- **What you are asked to do**:
Exact repetition is the task: copy every entry below.

Collected data:
━━━━━━
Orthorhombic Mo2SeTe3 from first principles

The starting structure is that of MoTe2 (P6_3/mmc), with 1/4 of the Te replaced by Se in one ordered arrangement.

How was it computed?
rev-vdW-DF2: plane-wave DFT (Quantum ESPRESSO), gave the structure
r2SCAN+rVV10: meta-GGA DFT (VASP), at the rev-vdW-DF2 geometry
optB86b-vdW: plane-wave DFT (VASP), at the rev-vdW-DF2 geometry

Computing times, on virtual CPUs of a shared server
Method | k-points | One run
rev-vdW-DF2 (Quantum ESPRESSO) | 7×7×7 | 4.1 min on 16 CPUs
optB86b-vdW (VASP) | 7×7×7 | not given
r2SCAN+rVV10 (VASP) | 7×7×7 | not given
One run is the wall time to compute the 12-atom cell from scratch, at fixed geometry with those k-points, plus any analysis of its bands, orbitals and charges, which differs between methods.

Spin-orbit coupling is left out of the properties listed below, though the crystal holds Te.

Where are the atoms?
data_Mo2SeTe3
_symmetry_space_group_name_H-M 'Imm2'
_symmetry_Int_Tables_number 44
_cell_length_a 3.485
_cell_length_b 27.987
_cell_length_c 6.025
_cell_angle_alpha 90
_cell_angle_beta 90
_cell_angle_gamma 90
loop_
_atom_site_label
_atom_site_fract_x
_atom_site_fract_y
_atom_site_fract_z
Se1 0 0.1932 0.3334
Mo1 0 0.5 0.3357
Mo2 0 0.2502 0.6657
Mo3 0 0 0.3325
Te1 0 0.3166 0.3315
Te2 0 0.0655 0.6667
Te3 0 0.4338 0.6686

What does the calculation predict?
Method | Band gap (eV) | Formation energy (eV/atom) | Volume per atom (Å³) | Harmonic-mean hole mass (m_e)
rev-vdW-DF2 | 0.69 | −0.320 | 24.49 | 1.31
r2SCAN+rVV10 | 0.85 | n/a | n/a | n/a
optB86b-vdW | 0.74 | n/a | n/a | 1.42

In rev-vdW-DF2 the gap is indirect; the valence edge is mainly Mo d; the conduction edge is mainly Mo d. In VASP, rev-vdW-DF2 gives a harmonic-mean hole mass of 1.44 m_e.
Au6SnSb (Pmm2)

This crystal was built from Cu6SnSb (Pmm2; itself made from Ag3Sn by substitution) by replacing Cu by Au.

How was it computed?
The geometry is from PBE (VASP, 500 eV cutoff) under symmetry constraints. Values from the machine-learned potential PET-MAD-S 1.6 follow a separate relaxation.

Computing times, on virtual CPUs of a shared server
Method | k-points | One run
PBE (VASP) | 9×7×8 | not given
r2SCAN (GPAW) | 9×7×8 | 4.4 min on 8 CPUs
━━━━━━
- **Answer to the exercise**:
Orthorhombic Mo2SeTe3 from first principles

The starting structure is that of MoTe2 (P6_3/mmc), with 1/4 of the Te replaced by Se in one ordered arrangement.

How was it computed?
rev-vdW-DF2: plane-wave DFT (Quantum ESPRESSO), gave the structure
r2SCAN+rVV10: meta-GGA DFT (VASP), at the rev-vdW-DF2 geometry
optB86b-vdW: plane-wave DFT (VASP), at the rev-vdW-DF2 geometry

Computing times, on virtual CPUs of a shared server
Method | k-points | One run
rev-vdW-DF2 (Quantum ESPRESSO) | 7×7×7 | 4.1 min on 16 CPUs
optB86b-vdW (VASP) | 7×7×7 | not given
r2SCAN+rVV10 (VASP) | 7×7×7 | not given
One run is the wall time to compute the 12-atom cell from scratch, at fixed geometry with those k-points, plus any analysis of its bands, orbitals and charges, which differs between methods.

Spin-orbit coupling is left out of the properties listed below, though the crystal holds Te.

Where are the atoms?
data_Mo2SeTe3
_symmetry_space_group_name_H-M 'Imm2'
_symmetry_Int_Tables_number 44
_cell_length_a 3.485
_cell_length_b 27.987
_cell_length_c 6.025
_cell_angle_alpha 90
_cell_angle_beta 90
_cell_angle_gamma 90
loop_
_atom_site_label
_atom_site_fract_x
_atom_site_fract_y
_atom_site_fract_z
Se1 0 0.1932 0.3334
Mo1 0 0.5 0.3357
Mo2 0 0.2502 0.6657
Mo3 0 0 0.3325
Te1 0 0.3166 0.3315
Te2 0 0.0655 0.6667
Te3 0 0.4338 0.6686

What does the calculation predict?
Method | Band gap (eV) | Formation energy (eV/atom) | Volume per atom (Å³) | Harmonic-mean hole mass (m_e)
rev-vdW-DF2 | 0.69 | −0.320 | 24.49 | 1.31
r2SCAN+rVV10 | 0.85 | n/a | n/a | n/a
optB86b-vdW | 0.74 | n/a | n/a | 1.42

In rev-vdW-DF2 the gap is indirect; the valence edge is mainly Mo d; the conduction edge is mainly Mo d. In VASP, rev-vdW-DF2 gives a harmonic-mean hole mass of 1.44 m_e.
Au6SnSb (Pmm2)

This crystal was built from Cu6SnSb (Pmm2; itself made from Ag3Sn by substitution) by replacing Cu by Au.

How was it computed?
The geometry is from PBE (VASP, 500 eV cutoff) under symmetry constraints. Values from the machine-learned potential PET-MAD-S 1.6 follow a separate relaxation.

Computing times, on virtual CPUs of a shared server
Method | k-points | One run
PBE (VASP) | 9×7×8 | not given
r2SCAN (GPAW) | 9×7×8 | 4.4 min on 8 CPUs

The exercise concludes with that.